Note that both StructA and StructB are at the same field offset, and therefore will occupy the exact same location in memory. As both share the same memory layout, the result is that you have ONE single object in memory, and two different references (kind of pointers) to them, each one using a different type. 

Now, we can do the following:


            STA struct_a;
            STB struct_b;
            ...
            Union stu = new Union();
            stu.StructB = struct_b;
            struct_a = stu.StructA;

As you can see, no new STA has been created in memory, and we have saved all the process of copying data from one struct to another.

However, please be aware that this is kind of cheating... You are fooling the compiler to accept that, but in practice you are performing a classical pointer conversion, even if you are using purely safe code.

PLEASE BE AWARE that this approach doesn't take into account endianness.

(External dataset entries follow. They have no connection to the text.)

Surrogate-model predictions for known or invented materials.

The (0001) surface of PbSiC2 [R3m] was studied in ML-DFT (r2SCAN), where its adsorption energy E<sub>ads</sub> of O at the r2SCAN level equals 0.62 eV.
Within ML-RPBE, the (0001) surface of U3Co7B2 [R-3m] is found to have a nitrogen adsorption energy calculated with the RPBE functional of -1.31 eV.
the (1 0 3) tetragonal Rh<sub>16</sub>Sn<sub>4</sub>AgZn<sub>7</sub>Mg<sub>4</sub> surface [P4/mmm] was studied in an ML model of the study of adsorption in HSE06+D4 (starting from r²SCAN's structures), where its ΔE<sub>ads</sub> of H (HSE06-D4) equals -0.98 eV.
Within ML-RPBE, the (010) surface of Cu2Si4O13 [P-1] is found to have a hydrogen adsorption energy calculated with the RPBE functional of -1.70 eV.
Within ML-RPBE, the (1 1 1) tetragonal Ni<sub>8</sub>La<sub>2</sub>Ca<sub>2</sub>Sb<sub>2</sub>AsP<sub>8</sub> surface [P4/nmm] is found to have a hydrogen adsorption energy calculated with the RPBE functional of -0.07 eV.
Within ML-RPBE, the (0 1 0) orthorhombic SnAg<sub>3</sub> surface [Cmcm] is found to have an OOH adsorption energy (RPBE) of 3.88 eV.
Within ML-BEEF-vdW, on RPBE's structures, the (11-21) surface of ZnMn6Ga6 [P6/mmm] is found to have a BEEF-vdW hydrogen adsorption energy E<sub>ads</sub> of -0.40 eV.
Within an ML model of the study of adsorption in HSE06 (starting from r²SCAN's structures), the (10-10) trigonal Pd<sub>7</sub>NbSc<sub>8</sub>Mg<sub>7</sub>Hf surface [P3m1] is found to have an adsorption energy E<sub>ads</sub> of OH calculated with the HSE06 hybrid functional of -2.36 eV.
Within an ML model of the study of adsorption in HSE06 (starting from r²SCAN's structures), the (1 1 1) monoclinic PbMgY<sub>2</sub>O<sub>6</sub> surface [P2<sub>1</sub>/c] is found to have an oxygen adsorption energy calculated with the HSE06 hybrid functional of 2.52 eV.
The (101) surface of CuPS [Pnma] was studied in an ML model of the study of adsorption in HSE06 (starting from r²SCAN's structures), where its adsorption energy E<sub>ads</sub> of OH calculated with the HSE06 hybrid functional equals -0.14 eV.
Within ML-RPBE, the (001) surface of Zr2CrSi6 [Fddd] is found to have a nitrogen adsorption energy calculated with the RPBE functional of -1.00 eV.
Within ML-DFT (r2SCAN), the (1 1 1) orthorhombic GaW surface [Cmcm] is found to have an adsorption energy E<sub>ads</sub> of N at the r2SCAN level of -1.14 eV.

Different platforms, with different byte endianness, may store bytes in the opposite way. For example, if STA comes from a big-endian platform, and STB works in a little-endian platform (or just the opposite), bytes will be reversed when doing this operation. It doesn't take into account differences in data types either, so you must be very careful to ensure that all types have the same size in one struct and the other.

So, remember:
if(same endiannes & same data types) 
                              you are good to go !

Functional improvements

The Union struct we have created can be made much more comfortable to use if you add operators to it.

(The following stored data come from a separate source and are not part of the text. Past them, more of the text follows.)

HfI<sub>4</sub>Lu<sub>3</sub>Te<sub>2</sub> (R-3m) by ML-r²SCAN => bulk modulus 18.9 GPa
melt-quenched amorphous ZrAlPbO<sub>x</sub>N<sub>y</sub> (Zr:Al:Pb = 52:39:9, O:N = 69:31) by ML-r2SCAN+rVV10 (remark: a learned potential made the glass) => formation energy -2.71 eV/atom
Co2GaAl (Fm-3m) by ML-r²SCAN => plasma frequency 4.44 eV
AuZn(110) on a SnO<sub>2</sub>(100) substrate by ML-r2SCAN+rVV10 (remark: this method failed a lab check) => work of separation 1.29 J/m²
Ta12AlFe2Si4 (P21) by ML-r²SCAN => formation energy -0.41 eV/atom
I<sub>6</sub>KPb<sub>2</sub>Rb (P-3) by ML-r2SCAN and r2SCAN+rVV10 => electronic permittivity 4.45
Cu<sub>3</sub>Mg<sub>2</sub>Se<sub>2</sub>Te<sub>2</sub> (I4/mmm) by ML-r²SCAN => shear modulus 23.1 GPa
CsAuCl<sub>3</sub>(001)/ZnO(11-20) by ML-r2SCAN+rVV10 with HSE06 band edges => valence offset (film less substrate) 0.63 eV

Predictions of a model fitted to DFT for known or invented materials.

The (110) surface of Pd4H (Pm-3m) was studied in ML-r²SCAN, where its surface energy σ equals 1.57 J m-2. The (101̄1) face of yttrium vanadium rhodium boride (YVRh₃B) (P6/mmm) was studied in ML-r²SCAN, where its surface energy σ equals 2.08 J m-2.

Neural-network predictions for materials that may not exist (not first-principles results).

ML-r²SCAN+rVV10 with HSE06 band edges run on cubic Li2Se(110)/cubic BP(110) stack finished: valence offset (film less substrate) = -1.63 eV
ML-r²SCAN+rVV10 with HSE06 band edges run on β-TeO3(01-12)/cubic Si(111) stack finished: valence offset (film less substrate) = -2.54 eV
ML-r²SCAN+rVV10 with HSE06 band edges run on cubic BaF2(111)/cubic BaS(100) stack finished: valence offset (film less substrate) = -4.20 eV
ML-r²SCAN+rVV10 with HSE06 band edges run on cubic PbS(100)/perovskite GdScO3(100) stack (remark: 4f levels left out) finished: valence offset (film less substrate) = 2.62 eV
ML-r²SCAN+rVV10 with HSE06 band edges run on cubic Lu2O3(110)/cubic Ge(100) stack finished: valence offset (film less substrate) = -3.56 eV
ML-r²SCAN+rVV10 with HSE06 band edges run on Ibam SiS2(100) on I-42d CuInSe2(101) finished: valence offset (film less substrate) = -1.52 eV
ML-r²SCAN+rVV10 with HSE06 band edges run on orthorhombic LaYO3(100)/orthorhombic InPO4(112) stack finished: valence offset (film less substrate) = 0.86 eV
ML-r²SCAN+rVV10 with HSE06 band edges run on Pnma Sr3SiO(100) on Fd-3m Si(111), fit 4 finished: valence offset (film less substrate) = 0.59 eV
ML-r²SCAN+rVV10 with HSE06 band edges run on Fm-3m AgBr(100) on Fd-3m Si(110) finished: valence offset (film less substrate) = -0.79 eV
ML-r²SCAN+rVV10 with HSE06 band edges run on P-62m SrAs(10-10) on R-3m CuInO2(01-12), fit 2 finished: valence offset (film less substrate) = 1.12 eV
ML-r²SCAN+rVV10 with HSE06 band edges run on cubic Cu3TaSe4(110)/cubic Ba2MgWO6(110) stack finished: valence offset (film less substrate) = 2.40 eV
ML-r²SCAN+rVV10 with HSE06 band edges run on monoclinic ZrS3(001)/cubic La2O3(110) stack finished: valence offset (film less substrate) = -0.86 eV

For example, comparison operators like this:

 public static bool operator ==(STA left, Union right)
        {
            return left == right.StructA;
        }
        public static bool operator ==(STB left, Union right)
        {
            return left == right.StructB;
        }

Will allow you to simply compare Unions with the original types:

if(union == struct_a)

And even more comfortable, adding implicit operators like this:

        public static implicit operator Union(STA value)
        {
            Union ret = new Union();
            ret.StructA = value;
            return ret;
        }

Will allow you to simply assign one type to the other like this:

            STA struct_a;
            ...
            Union union = struct_a;

Memory footprint improvements

One small drawback of this approach is the need to create structs of the type Union, each time you want to perform a conversion of this kind. A simple solution is to perform the operation in a static Union object. It's a bit messy, but it works. For instance, if you declare the class like this:

    [StructLayout(LayoutKind.Explicit)]
    public struct Union
    {
        [FieldOffset(0)]
        public STA StructA;
        [FieldOffset(0)]
        public STB StructB;

        public static Union StaticRef = new Union();

        public static STA ToSTA(STB pStructB)
        {
            StaticRef.StructB = pStructB;
            return StaticRef.StructA;
        }
        public static STB ToSTB(STA pStructA)
        {
            StaticRef.StructA = pStructA;
            return StaticRef.StructB;
        }
    }

You can now re-use the same static object over and over again, doing things like:

            STA struct_a;
            STB struct_b;
            ...
            struct_a = Union.ToSTA(struct_b);

Hope it helps!! Cheers...

1 comment:

Anonymous said...

Nice example, but I wouldn't use static variable at all. Allocating new struct on stack (local variable) is very fast, it just increments stack pointer by size of struct. Copying value to this variable should be comparable of faster than copying into static variable.

Biggest advantage is that it's thread-safe. Making static variable [ThreadStatic] isn't good idea either, it will consume same memory as local variable, but it won't "free" it after use...and access to it will be probably slower. Sticking to local variable for conversions is best idea IMHO.